Sir Alfred Ewing (born March 27, 1855, Dundee, Angus, Scotland—died January 7, 1935, Cambridge, Cambridgeshire, England) was a British physicist who discovered and named hysteresis, the resistance of magnetic materials to change in magnetic force.
Ewing was professor of mechanical engineering at the University of Tokyo (1878–83) and professor of mechanism and applied mechanics at King’s College, Cambridge (1890–1903). In his work on the magnetic properties of iron, steel, and other metals, he succeeded in modifying Wilhelm E. Weber’s theory of induced magnetism and constructed a hypothetical model to fit his own theory. In 1890 he observed that in electromagnets using alternating current, the magnetization of the metal lagged behind the changing of the current flow. He conjectured that all molecules are like tiny magnets and explained hysteresis as a resistance of the molecules to rearranging themselves in alignment with the new direction of magnetic force.
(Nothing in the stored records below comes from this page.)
Crystal & Symmetry & System & Functional & Result & measured \\
\hline
Th$_{2}$B & #166 & - & r2SCAN & hyperbolic window width ΔE 0.00 eV; metric chroma (C*) 3; CIE 1976 lightness (L*) 82; CIELAB a* 2; b* color value (+ yellow, − blue) 2; plasma energy (minimum over polarisation directions) 4.19 eV & - \\
BaCaPd & I4mm & wavelength: 532, thickness: 10 & PBEsol & metric chroma (C*) 11; solar absorptance of a flat surface 40 %; luminous transmittance in daylight (10 nm film) 46 %; hyperbolic window width ΔE 0.00 eV; difference in reflectivity between polarization directions at a wavelength of 532 nm 21 points & - \\
rhombohedral K$_{2}$LiAlF$_{6}$ & #166 & - & r2SCAN+rVV10 & volume per atom 12.1 Å³/atom & volume 12.56 Å³/atom (diffraction) \\
ordered Sr$_{0.25}$Ca$_{0.75}$ZrO$_{3}$ & #105 & - & PBEsol & electronic contribution to the dielectric constant 4.66; min ω$_{opt}$(Γ) -14 cm^-1; highest Γ-point phonon frequency including LO–TO splitting 773 cm^-1 & - \\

CaZrSiGeO7 (P1), -1.6% (001) biaxial strain; HSE06+BSE; E_b^exc of the direct-exciton ground state: 1.003 eV; first bright exciton energy E_X: 5.555 eV; index of refraction at 589 nm (excitons included): 1.916
InNbF8 (Amm2); G0W0+BSE; E_b^exc of the direct-exciton ground state: 1.589 eV; first bright exciton energy E_X: 5.998 eV; onset of the high-absorption region (α ≥ 10/μm): 6.014 eV; reflectivity at 589 nm: 5.666 %; refractive index n (λ = 589 nm): 1.625
LaAlWO6 (P312); G0W0+BSE (remark: doubtful); E_b^exc of the direct-exciton ground state: 0.819 eV; first bright exciton energy E_X: 4.267 eV; index of refraction at 589 nm (excitons included): 2.145
Cd2Ti2SnO8 (C2/m); HSE06+BSE; E_b^exc of the direct-exciton ground state: 0.976 eV; first bright exciton energy E_X: 3.699 eV; index of refraction at 589 nm (excitons included): 2.205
{"compound": "hexagonal intermetallic NaSnBi", "space_group": "P63mc", "method": "PBEsol+SOC", "near-Fermi-level density of states (DOS, window half-width ≈ 0.2 eV) [states/eV per atom]": 0.193}
{"compound": "Hf3TiTe8", "space_group": "C2/m", "method": "LDA", "near-Fermi-level density of states (DOS, window half-width ≈ 0.4 eV) [states/eV per atom]": 0.379}
{"compound": "tetragonal intermetallic Co2PdFe4", "space_group": "I4mm", "system": "(110) biaxial strain, ε = +1.6%", "method": "EAM (force field)", "atomic volume [Å³/atom]": 12}
{"compound": "cubic calcium hydride (CaH2)", "space_group": "Fm-3m", "system": "(001) biaxial strain, ε = -1%", "method": "PET-MAD-S 1.6 (machine-learned potential)", "atomic volume [Å³/atom]": 13, "expt.": "unstrained CaH2 (Pnma): volume 12.23 Å³/atom (293 K, diffraction)"}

First-principles data

* Ce6LuGa (Fm-3m): DFT-PBEsol E_form -0.03 eV per atom
* KYI3 (P6322): DFT (r2SCAN) average volume per atom 45.7 Å3/atom
* SrAgP (P-6m2): r2SCAN+rVV10 mass density 5.39 g cm⁻³, decomposition energy (negative if stable) 47 meV atom⁻¹, cohesive energy Ec 3.73 eV per atom, Fermi-level density of states 0.11 per eV per atom
* Cs2LiYBr6 (Fm-3m): r2SCAN+rVV10 (remark: without LO-TO splitting) highest-frequency Γ mode without LO–TO splitting 228 cm-1
* Li2Pb2Te3 (P-3m1): DFT (r2SCAN) static dielectric constant ε0 53.1
* SrOsRhP2 (P3221): DFT (r2SCAN) average volume per atom 18.4 Å3/atom
* RbSbF6 (R-3): G0W0 from r2SCAN theoretical difference between the direct and fundamental G0W0 band gaps without excitonic effects 0.03 eV
* Cs2TeI2Cl4 (P-1): r2SCAN+rVV10 E_form -1.35 eV per atom
* MoP2H (R-3m): r2SCAN+rVV10 mass density 4.51 g cm⁻³, decomposition energy (negative if stable) 77 meV atom⁻¹, cohesive energy Ec 4.22 eV per atom
* AgHgSBr (Pmma): hybrid DFT (HSE06) theoretical direct band gap 2.69 eV
* LuNiZnIn4 (P4/mmm): DFT-PBEsol theoretical Eg 0.00 eV
* Ag3IBr3Cl (Aem2): r2SCAN+rVV10 total magnetic moment per atom 0.00 μB/atom
* LiCuO (F-43m): DFT (r2SCAN) mass density 4.95 g cm⁻³, decomposition energy (negative if stable) 420 meV atom⁻¹, cohesive energy Ec 3.65 eV per atom
* Tl-1201 (TlSr2CuO5) (P4/mmm): r2SCAN+rVV10 theoretical Eg 0.00 eV
* SrCaSi (Pnma): r2SCAN with independent particles and r2SCAN's gap ion-clamped dielectric constant within the independent-particle approximation (IPA) 13.03, polarization-dependent absorption edge shift 0.75 eV
* PbLaO2Br (Cmcm): hybrid DFT (HSE06) static dielectric constant ε0 20.6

Simulation summary

- RuIr₃Co, (001) thin film, about 10 Å thick (on the ordered crystal's own axes), with Cu for the outermost Ir: r2SCAN meta-GGA calculated energy band gap 0.00 eV
- Bi₃SbS₂Te₄ (Pm, No. 6), free-standing 2D crystal, 2 layers: TASK calculated energy band gap 0.81 eV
Simulation summary

crystal	space group	case	functional	remark	result	observed
Ga3In3S2Se4	Cm, #8	uniaxial [100] strain of -1%	LDA	-	conduction-band effective mass 0.09 m_e	-
ordered In0.5Al0.5Sb	R3m, #160	-	PET-OMat-S (machine-learned potential)	-	lowest q = 0 optical phonon frequency ν_opt (minus sign if imaginary) 35.91 cm⁻¹	-
cubic hafnium dioxide	-	-	GW (G₀W₀@PBE)	-	theoretical energy gap 5.20 eV	HfO2 (phase not stated): band gap = 5.6 eV (approximate, gate dielectric)
orthorhombic cesium lead tribromide	-	-	PBE0@PBE	-	theoretical lowest direct band-gap energy E_dir 4.588 eV	-
SnSe2	-	sheet	PBE+D3(BJ)	-	E_vac − E_VBM 5.96 eV	-
Hf2TaTiO8	Pmm2	-	LDA	doubtful	electronic DOS in a window of about ±0.4 eV centered on the Fermi energy 0.308 states/eV per atom; spin polarization around the Fermi energy 48.95 %	-
GaTlMg10	C2, #5	-3% biaxial strain parallel to (001)	SevenNet-l3i5 (machine-learned potential)	-	strain energy 4.947 meV atom⁻¹; mean biaxial stress (tension positive) -1.173 GPa	-
In4PAs2Sb	Pmm2, #25	-	mBJ	-	directionally averaged hole effective mass (harmonic mean) 0.114 m_e	-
## Ti3CrN4 (space group Pm-3m)
DFT (PBEsol) results
density of states within about 0.4 eV of the Fermi level: 0.411 states/eV per atom
spin polarisation near the Fermi level: 0.71 %
largest spin moment on one atom: 2.169 μB

## rutile VO2, Va_V^0 center, calculated in a cell of 24 atoms
RPBE+U results
remark: doubtful
density of states within about 0.4 eV of the Fermi level: 0.359 states/eV per atom

## ThCr2Si2-type BaRh2As2, Cs_Ba center, on 1 of 5 sublattice sites
r2SCAN meta-GGA results
density of states within about 0.4 eV of the Fermi level: 0.633 states/eV per atom

## La2MnSb4 (space group P-4m2), V_Sb^0 center (site 2 of 3), calculated in a cell of 28 atoms
DFT (PBEsol) results
density of states within about 0.4 eV of the Fermi level: 0.512 states/eV per atom
net spin moment of the cell: 0.004 μB
largest spin moment on one atom: 3.304 μB

## Sn6C5Ge (space group P3m1), Al_Sn center (site 2 of 6), on 1 of 18 sublattice sites
r2SCAN meta-GGA results
density of states within about 0.4 eV of the Fermi level: 0.071 states/eV per atom

## Ga4C (space group R-3m), V_C^0 center (4-fold site), calculated in a cell of 30 atoms
DFT (PBEsol) results
density of states within about 0.4 eV of the Fermi level: 0.267 states/eV per atom

## GeSSe (space group P-3m1), V_S^0 center, calculated in a cell of 54 atoms
r2SCAN+D3(BJ) results
density of states within about 0.4 eV of the Fermi level: 0.204 states/eV per atom

## BaPtSb (space group P-6m2)
DFT (PBEsol) results
remark: doubtful
density of states within about 0.4 eV of the Fermi level: 0.571 states/eV per atom

## Ga2CO (space group P3m1), V_C^0 center, calculated in a cell of 36 atoms
DFT (PBEsol) results
density of states within about 0.4 eV of the Fermi level: 0.060 states/eV per atom

## TiCrN2 (space group P4/mmm), Fe_Cr center, on 1 of 8 sublattice sites
r2SCAN meta-GGA results
density of states within about 0.4 eV of the Fermi level: 0.293 states/eV per atom
spin polarisation near the Fermi level: -29.52 %
net spin moment of the cell: 21.26 μB
largest spin moment on one atom: 3.285 μB

## LuCu4Al8 (space group Immm), Al_Cu^0 center, calculated in a cell of 26 atoms
r2SCAN meta-GGA results
density of states within about 0.4 eV of the Fermi level: 0.313 states/eV per atom

## Ga2GeSe (space group R3m), Sn_Ga center (next to 3 Ge and 1 Se), on 1 of 32 sublattice sites
PBEsol+D3(BJ) results
density of states within about 0.4 eV of the Fermi level: 0.165 states/eV per atom

## C16 Zr2Fe, Fe_Zr^0 center, calculated in a cell of 24 atoms
r2SCAN+rVV10 results
density of states within about 0.4 eV of the Fermi level: 1.004 states/eV per atom
spin polarisation near the Fermi level: -6.37 %
net spin moment of the cell: 4.676 μB
largest spin moment on one atom: 2.832 μB

## In2AlNSb2 (space group P3m1), V_In^0 center (4-fold site), calculated in a cell of 24 atoms
DFT-LDA results
density of states within about 0.4 eV of the Fermi level: 0.310 states/eV per atom

## Zr2AlAsTe2 (space group P-4m2)
DFT (PBE) results
density of states within about 0.4 eV of the Fermi level: 0.216 states/eV per atom

## Ti3NbCo8 (space group P-4m2)
DFT (PBEsol) results
density of states within about 0.4 eV of the Fermi level: 1.419 states/eV per atom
Calculated properties

trigonal ZrNb3Al2C2 (P3m1, trigonal), at 3 GPa by r2SCAN → volume 14.9 Å^3/atom
monoclinic Al3B5N8 (Cm, monoclinic), under uniaxial strain of +2% in the [100] direction, other dimensions fixed by optB88-vdW → average electron effective mass 0.42 m₀
rutile TiO2 by PBEsol (remark: doubtful) → average electron effective mass 0.82 m₀; vs experimental value: TiO2 (anatase, I41/amd): electron mass 1 m_e (smallest effective mass, slightly oxygen-deficient)
rhombohedral Ge7Si3 (R3m, rhombohedral), (0001) plane strained biaxially by -3% by PBE (remark: doubtful: the gap is so narrow that the bands may be crossed or inverted) → theoretical energy band gap 0.13 eV
rhombohedral Tl2ClI (R-3m, rhombohedral), at the lattice parameters of K2ClI by RPBE → theoretical energy band gap 2.58 eV
Re2VS4Se2, sheet, +4% biaxial strain in its plane by rev-vdW-DF2 (remark: doubtful) → electron work function 4.41 eV
tetragonal Sr2TiNbO6 (P4/mmm, tetragonal) by r2SCAN → density of states N(E) averaged over approximately EF ± 0.2 eV 0.218 states/eV per atom
zincblende CuCl, initial structure: zinc blende by r2SCAN → theoretical direct gap Eg,dir 1.133 eV; vs experimental value: band gap 3.4 eV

At the r²SCAN level, a (10-10)-oriented surface of trigonal Nb2 Ru1 (P-3m1) (7.8-Å-thick slab) shows an average nearest-neighbor distance ⟨d_NN⟩ of 2.612 Å, a slab thickness between the outermost nuclei of 6.412 Å and a shortest interatomic distance of 2.472 Å.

Formula & Symmetry & Case & Method & Formation energy [eV atom⁻¹] & measured \\
\hline
Zr5CTe3 & P21/m & no spin & DFT-r2SCAN & -0.82 & - \\
Sc11Hg4B20 & P-3m1 & - & DFT-r2SCAN & -0.79 & - \\
HfRh & Pmma & - & DFT-r2SCAN & -0.88 & HfRh (Pm-3m): formation enthalpy -192 kJ/mol (give or take 0.023) \\
BaCa & P4/mmm & - & DFT-r2SCAN & 0.04 & - \\
CuAu-ordered InAlAs2 & - & - & DFT-r2SCAN & -0.49 & - \\
Na8Mg9Al6SiP16 & P1 & - & HSEsol & -0.70 & - \\
ReSbO5 & P212121 & - & DFT-r2SCAN & -1.60 & - \\
YCo2Si2 & I4/mmm & - & DFT-r2SCAN & -0.76 & - \\
Ba13CaAcBi7In6O42 & R3 & - & r2SCANh & -2.17 & - \\
CsCa3O & Amm2 & - & DFT-r2SCAN & -1.21 & - \\
TiMnIr2 & Fm-3m & - & DFT-r2SCAN & -0.78 & - \\
HfGaSn & Cmcm & no spin & DFT-r2SCAN & -0.27 & - \\
Hf3Ni3As4 & I-43d & - & r2SCAN+rVV10 & -0.88 & - \\
NpOTe & P4/nmm & - & DFT-r2SCAN & -2.48 & - \\
Gd3ZrO5N & Cmc21 & - & DFT-HSE06 & -3.12 & - \\
Ra2Nb2O7 & Cmc21 & - & r2SCAN+rVV10 & -3.16 & - \\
DFT results

Formula & Space group & Method & Remark & Enthalpy of formation [eV/atom] \\
\hline
Zr4AuGe & P4/mcc, no. 124 & DFT (PBEsol) & - & -0.58 \\
Ca4AuAgN2 & Amm2, no. 38 & r2SCAN+D3(BJ)-ATM & - & -0.85 \\
Ti2Zr2Se7Te & Pm, no. 6 & DFT (r2SCAN) & doubtful: it includes the strain energy of another functional's geometry & -1.36 \\
W4AlSe8 & F-43m, no. 216 & r2SCAN+D3(BJ)+SOC & doubtful: it includes the strain energy of another functional's geometry & -0.56 \\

Ewing wrote a number of papers on thermoelectric properties of metals, on the effects of stress and magnetization on iron, on the crystalline structure of metals, and on seismology. He invented an extensometer (a device for measuring small increases in length of metals), a hysteresis tester, and other apparatus for magnetic testing.
He was director of naval education to the British Admiralty from 1903 until 1916, when he became principal and vice chancellor of the University of Edinburgh. He was knighted in 1911, and from 1914 to 1917 he was in charge of the department of the Admiralty dealing with enemy ciphers.